Last time I rapidly sketched some applications of resource theories to chemistry and scheduling. If you're interested we can dig into these more deeply once we've learned more of the math in Chapter 2. For now let's look at one more application:

Manufacturing. Companies often have to solve puzzles like this, though usually much harder:

Puzzle 58. You are making two kinds of computers: laptops and desktops. Each kind of computer needs 1 processing chip. A laptop also needs 1 memory chip, while a desktop needs 2 memory chips. You have 10,000 processing chips and 15,000 memory chips. Each laptop you make will give $750 of profit, while each desktop will give$1000 of profit. What is the most profit you can make?

Give it a try!

Of course this problem is simplified in many ways. We can make it a tiny bit more realistic by recognizing that it also takes time to make computers:

Puzzle 59. Everything in Puzzle 58 still holds, but now your workers have only 25,000 minutes to make all the computers. It takes 4 minutes to make each laptop, and 3 minutes to make each desktop. Now what is the most profit you can make?

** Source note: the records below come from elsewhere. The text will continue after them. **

formula & space group & system & functional & remark & result & experiment \\
\hline
rock-salt ZrN & - & - & DFT-LDA & - & DOS near E$_F$ (about ±0.2 eV) 0.314 states/eV per atom; average band velocity magnitude at E$_F$ 10.72 10⁵ m/s & - \\
Sn$_2$SSe$_3$ & C2/m & +2% biaxial strain in the (100) plane & PBEsol+D3 & doubtful: the gap is so narrow that the bands may be inverted & directionally averaged hole effective mass (harmonic mean) 0.557 m0 & - \\
Pb$_3$Hg$_3$STe$_5$ & Pmmm & - & SCAN & doubtful & DOS near E$_F$ (about ±0.4 eV) 0.329 states/eV per atom & - \\
CuSn$_4$ & Ccce & - & TPSS & doubtful: it includes the strain energy of another functional's geometry & formation enthalpy -0.03 eV atom⁻¹ & - \\
BeCd$_2$HgSe$_4$ & Pmm2 & - & DFT (PBEsol) & doubtful & directionally averaged hole effective mass (harmonic mean) 0.149 m0 & - \\
CoPdSi$_2$ & P2$_1$ & +3% biaxial strain in the (100) plane & DFT (PBEsol) & - & a-axis lattice constant 4.442 angstrom; b-axis lattice constant 4.750 angstrom; length of lattice vector c 4.742 angstrom; density 7.354 g/cm3; nearest-neighbor distance averaged over all atoms 2.373 angstrom; shortest bond length from Si to its first coordination sphere 2.340 angstrom & - \\
TiMoSi$_4$ & Cmme & - & r2SCAN meta-GGA & doubtful & DOS near E$_F$ (about ±0.4 eV) 0.325 states/eV per atom & - \\
Ti$_3$MoS$_8$ & P$\bar{6}$m2 & +1.6% uniaxial strain along [11-20] & PBE+D3(BJ) & - & V/N 18.1 A^3/atom & - \\
Sc$_2$GaN$_3$ & I4/mmm & -1.2% uniaxial strain along [001] & PET-OMat-S (machine-learned potential) & - & frequency of the lowest Γ-point optical mode (negative values denote imaginary frequencies) -79.32 1/cm & - \\
Ti$_2$N$_2$S & Cmc2$_1$ & at 8 GPa & HSE06 hybrid DFT & - & calculated band gap E$_g$ 0.00 eV & - \\
KRb3Ni2O4 & Amm2, No. 38 & (001) plane strained biaxially by -1.2% & DFT (PBE) & - & magnetic moment 0.40 Bohr magnetons per atom & - \\
AlNb$_2$AsS$_4$ & P$\bar{3}$m1 & - & vdW-DF-C09 & - & calculated band gap E$_g$ 0.00 eV & - \\
Cd$_5$Hg$_3$Te$_8$ & Pm & Pm order with 54% unlike pairs & Stillinger-Weber (force field) & - & V/N 33.9 A^3/atom & - \\
WMoTe$_4$ & P$\bar{6}$m2 & - & DFT-LDA & - & effective mass of electrons 0.45 m0 & - \\
GeSi$_3$C$_3$Sn & R3m & +0.5% uniaxial strain along [1-100] & DFT (PBEsol) & - & a-axis lattice constant 3.347 angstrom; length of lattice vector c 34.50 angstrom; density 4.654 g/cm3; nearest-neighbor distance averaged over all atoms 1.981 angstrom; shortest bond length from Sn to its first coordination sphere 2.103 angstrom; longest Sn–X distance (X = first-shell neighbor) 2.228 angstrom & - \\
GeO2 & C2 & - & DFT (PBE) & - & mean Ge-site bond distance (CN = 4) 1.768 angstrom & - \\
CoCO3 & R-3c & spins ferromagnetic & DFT (PBE) & - & V/N 9.5 A^3/atom & CoCO3 (R-3c): volume 9.37 Å³/atom (diffraction) \\
BP & F-43m & on the lattice of BAs & r2SCAN meta-GGA & - & low-frequency dielectric constant 9.0 & unstrained BP (cubic, F-43m): static permittivity 11 (298 K) \\
MgZnSe$_2$ & P3m1 & +2.25% uniaxial strain along [0001] & DFT (PBEsol) & - & calculated minimum direct band gap 1.505 eV & - \\
Mg6CuSn & Amm2 & +3% biaxial strain in the (001) plane & PBE+D3(BJ) & - & DOS near E$_F$ (about ±0.2 eV) 0.356 states/eV per atom & - \\
hcp Pd & P63/mmc & -1% biaxial strain in the (10-10) plane & EAM (force field) & - & V/N 14.7 A^3/atom & unstrained Pd (Fm-3m): volume 14.75 Å³/atom (diffraction) \\
anti-K2NiF4-type Sr$_4$Sb$_2$O & - & - & SCAN & without LO-TO splitting & highest optical phonon frequency at Γ 310 1/cm & - \\
4H-Si & - & +1% biaxial strain in the (11-20) plane & DFT (PBEsol) & - & effective mass of electrons 0.31 m0 & unstrained Si (Fd-3m): electron mass 0.26 mₑ (a conductivity mass) \\
AgCuAuSn & F$\bar{4}$3m & - & DFT-LDA & - & DOS near E$_F$ (about ±0.2 eV) 0.219 states/eV per atom; average band velocity magnitude at E$_F$ 11.30 10⁵ m/s & - \\
Nb4TaC2N3 & P-6m2 & - & MACE-MPA-0 (machine-learned potential) & - & formation enthalpy -0.69 eV atom⁻¹ & - \\
ScNbFe$_4$ & P$\bar{6}$m2 & at 5 GPa & DFT (PBE) & - & DOS near E$_F$ (about ±0.4 eV) 1.058 states/eV per atom; spin polarization near the Fermi level -4.87 %; largest atomic spin magnetic moment 1.666 μB & - \\
Cd3Zn3S5Se & P3m1 & - & DFT (PBE) & - & directionally averaged hole effective mass (harmonic mean) 0.318 m0 & - \\
ZrTi$_3$O$_8$ & Cm & -1% biaxial strain in the (100) plane & MACE-MPA-0+D3(BJ) (machine-learned potential) & - & energy relative to the unstrained structure 2.018 meV/atom; half-trace of the in-plane stress tensor (compression negative) -2.530 GPa & - \\
SnGe3 & P3m1 & +4.5% shear strain between [1-100] and [11-20] & DFT-LDA & without LO-TO splitting & highest optical phonon frequency at Γ 281 1/cm & - \\
Ru$_6$AgNi & P$\bar{6}$m2 & - & MACE-MPA-0 (machine-learned potential) & - & frequency of the lowest Γ-point optical mode (negative values denote imaginary frequencies) 72.15 1/cm & - \\
ZrTe & Fm$\bar{3}$m & - & revTPSS & - & formation enthalpy -0.58 eV atom⁻¹ & - \\
InGaO$_3$ & I4/mcm & at 3 GPa & SevenNet-l3i5 (machine-learned potential) & - & V/N 10.9 A^3/atom & InGaO3 (P63/mmc) at ambient pressure: volume 11.42 Å³/atom (diffraction) \\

These puzzles secretly involve resource theories. The resources you're starting with are:

1. processing chips
2. memory chips
3. time

You are trying to transform these into some other resources:

1. laptops
2. desktops

and then transform these into yet another resource:

1. profit

So, we can write some "reactions", as we did last time for chemistry:

$$\textrm{[processing chip]} + \textrm{[memory chip]} + 4 \textrm{[minute]} \to \textrm{[laptop]}$$ $$\textrm{[processing chip]} + 2 \textrm{[memory chip]} + 3 \textrm{[minute]} \to \textrm{[desktop]}$$ $$\textrm{[laptop]} \to 750\textrm{[profit]}$$ $$\textrm{[desktop]} \to 1000 \textrm{[profit]}$$ Then we can ask what profits are reachable if you start with

$$10000 \textrm{[processing chip]} + 15000 \textrm{[memory chip]} + 25000 \textrm{[minute]} .$$ This shows that the second puzzle is a special case of the "reachability problem" that I described in Lecture 19. So is the first puzzle.

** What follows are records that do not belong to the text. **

TiMoN2 (P4/mmm, no. 123) | RPBE | density of states within about 0.2 eV of the Fermi energy 0.574 states/eV per atom | average v_F 5.422 10⁵ m/s
Na2TiMoO6 (P4/mmm, no. 123) | DFT-r2SCAN (remark: doubtful) | density of states within about 0.2 eV of the Fermi energy 0.080 states/eV per atom
orthorhombic ZnSnN2 (Pna2_1, no. 33) | DFT-PBE | cell volume per atom 14 Å3/atom
InAlSn2O6 (R3, no. 146) | DFT-PBEsol | length of lattice vector a 5.441 Å | length of lattice vector c 14.42 Å | crystallographic density D_x 6.403 g/cm³ | average nearest-neighbor distance ⟨d_NN⟩ 2.008 Å | minimum distance from Sn to its nearest neighbors 2.065 Å | maximum first-shell Sn–neighbour separation r_max 2.247 Å
rutile TiO2 (P4_2/mnm, no. 136), uniaxial strain ∥ [001]: +2%, transverse dimensions constant | DFT-HSE06 | calculated band gap E_g 3.3 eV; vs experimental value: unstrained TiO2 (rutile, P42/mnm): band gap 3.0 eV
Ti5CN4 (C2/m, no. 12), (001) biaxial strain, ε = -2% | MACE-MPA-0 (machine-learned potential) | strain energy per atom 15.16 meV atom⁻¹ | average of the two in-plane principal stresses (tension taken as positive) -13.11 GPa
TiSi2C2Sn (P3m1, no. 156) | rSCAN (remark: doubtful) | spin polarisation in the vicinity of the Fermi level 61.24 %
Li2CdSiSe4 (I-4, no. 82) | MACE-MPA-0 (machine-learned potential) | E_f -0.8 eV/atom
Sr2HfRuO6 (P4/mbm), -1% biaxial strain in the (001) plane | DFT-r2SCAN | length of lattice vector a 5.537 Å | length of lattice vector c 8.201 Å | crystallographic density D_x 7.274 g/cm³ | average nearest-neighbor distance ⟨d_NN⟩ 2.116 Å | minimum distance from Ru to its nearest neighbors 1.960 Å | maximum first-shell Ru–neighbour separation r_max 2.028 Å
Sn3ReS8 (P-6m2, no. 187), using the Mo3ReS8 cell parameters | DFT (LDA) (remark: doubtful) | largest atomic spin magnetic moment 0.000 μ_B
In3Al2GaSe6, isolated sheet | DFT (LDA) (remark: doubtful) | electron affinity χ 4.6 eV
SiO2 (P3_121, no. 152), +3.6% (0001) biaxial strain, out-of-plane dimension fixed | DFT (LDA) | lowest zone-center optical phonon frequency (negative if imaginary) 106.8 1/cm | ε_∞ (isotropic average) 2.433 | long-wavelength refractive index n_∞ averaged over polarisation directions 1.560 | linear birefringence (e-ray index minus o-ray index) 0.000; vs experimental value: unstrained SiO2 (quartz (amethyst), P3121): size of the birefringence 0.009 (single crystal); unstrained SiO2 (quartz, P3121): refractive index 1.553 (at 589.3 nm, 293 K); unstrained SiO2 (α-quartz, P3121): electronic permittivity 2.4
BaMnSb2 (I4/mmm, no. 139), uniaxial [110] strain of +0.75% | DFT-PBE | cell volume per atom 31 Å3/atom; vs experimental value: unstrained BaMnSb2 (I4/mmm): volume 31.22 Å³/atom (diffraction)
ScInN2 (P4/mmm, no. 123) | DFT-PBE | length of lattice vector a 3.255 Å | length of lattice vector c 4.660 Å | crystallographic density D_x 6.317 g/cm³ | average nearest-neighbor distance ⟨d_NN⟩ 2.302 Å
LaNi3 (R-3m), -1% biaxial strain in the (0001) plane | DFT-PBE (remark: doubtful) | density of states within about 0.4 eV of the Fermi energy 0.822 states/eV per atom
NiAs-type TiS | MACE-MPA-0 (machine-learned potential) | cell volume per atom 15 Å3/atom; vs experimental value: volume 15.18 Å³/atom (diffraction)
Li2Au (R3m) | rev-vdW-DF2 | cell volume per atom 17 Å3/atom
Ba2SbI (P4/mmm, no. 123), (001) biaxial strain, ε = +0.8% | LDA+SOC | density of states within about 0.2 eV of the Fermi energy 0.179 states/eV per atom
Mg4Zn3O7 (R-3m) | SevenNet-l3i5 (machine-learned potential) | cell volume per atom 10 Å3/atom
tausonite (SrTiO3), (111) biaxial strain, ε = -1% | DFT-PBEsol | lowest zone-center optical phonon frequency (negative if imaginary) -37.09 1/cm
HgZnSe2 (C2/m, no. 12), using the HgZnTe2 cell parameters | DFT-HSE06 | calculated band gap E_g 0.6 eV
VSn4S9Se (P3m1, no. 156), (0001) biaxial strain, ε = -2.4% | PBE+D3(BJ) | magnetic moment per atom 0.1 μB/atom
LiPtGa2 (Fm-3m, no. 225) | DFT (LDA) | calculated band gap E_g 0.0 eV
MnZnS2 (Cm, no. 8) | RPBE | largest atomic spin magnetic moment 3.958 μ_B
ZrTiSe4 (P-4m2, no. 115), at 0.5 GPa | DFT-PBEsol | volumetric strain -0.588 %
GeSi5C5Sn (P3m1, no. 156), (0001) biaxial strain, ε = -1% | revTPSS | density of states within about 0.4 eV of the Fermi energy 0.130 states/eV per atom
TaWMo2C4 (P-6m2, no. 187) | PET-OMat-S (machine-learned potential) | cell volume per atom 12 Å3/atom
TiVO4, isolated sheet, +1.5% in-plane uniaxial strain perpendicular to the shortest lattice vector | DFT-PBEsol | WF 6.2 eV
Ni3Cu3In2 (Pmm2, no. 25) | PET-OMat-S (machine-learned potential) | lowest zone-center optical phonon frequency (negative if imaginary) 94.17 1/cm
WSn2S6 (P-3m1, no. 164) | PET-OMAD-S (machine-learned potential) (remark: doubtful: it includes the strain energy of another functional's geometry) | E_f -0.4 eV/atom
Mo3ReS8 (P-6m2), at 3 GPa | PBE+D3(BJ) | cell volume per atom 16 Å3/atom
RhPtPb4 (Cmme, no. 67) | MACE-MPA-0 (machine-learned potential) | G_H 20.38 GPa | polycrystalline Young's modulus (Hill) 55.85 GPa | Poisson's ratio (Voigt–Reuss–Hill average) 0.370 | longitudinal acoustic velocity (polycrystalline average) 2.742 km/s | v_t (polycrystal) 1.244 km/s | Debye characteristic temperature from elastic data 145.4 K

However, you don't need to know anything about the reachability problem to solve these puzzles! Ordinary math and some careful thought are enough.

I won't do these puzzles for you, but here's a hint. Let $$x$$ be the number of laptops you make, and let $$y$$ be the number of desktops. You are trying to maximize some function of $$x$$ and $$y$$, namely your profit. However, there are some constraints on $$x$$ and $$y$$. So, draw the region in the $$x y$$ plane that's allowed by these constraints, and use that to help you see which choice of $$x$$ and $$y$$ maximizes the profit.

If you do this, you'll have reinvented the basic idea of "linear programming". (If you already know about linear programming, or these puzzles seem very easy, please let other students post their answers first: it's great for people to invent math on their own.)

Why is this idea called "linear programming"? It's because your profit is a linear function of $$x$$ and $$y$$, and all your constraints are equations or inequalities involving linear functions of these variables. This makes things easier.

Many industries use linear programming to solve problems involving enormous numbers of variables. Linear programming is good for many things, including routing, scheduling, and assignment problems.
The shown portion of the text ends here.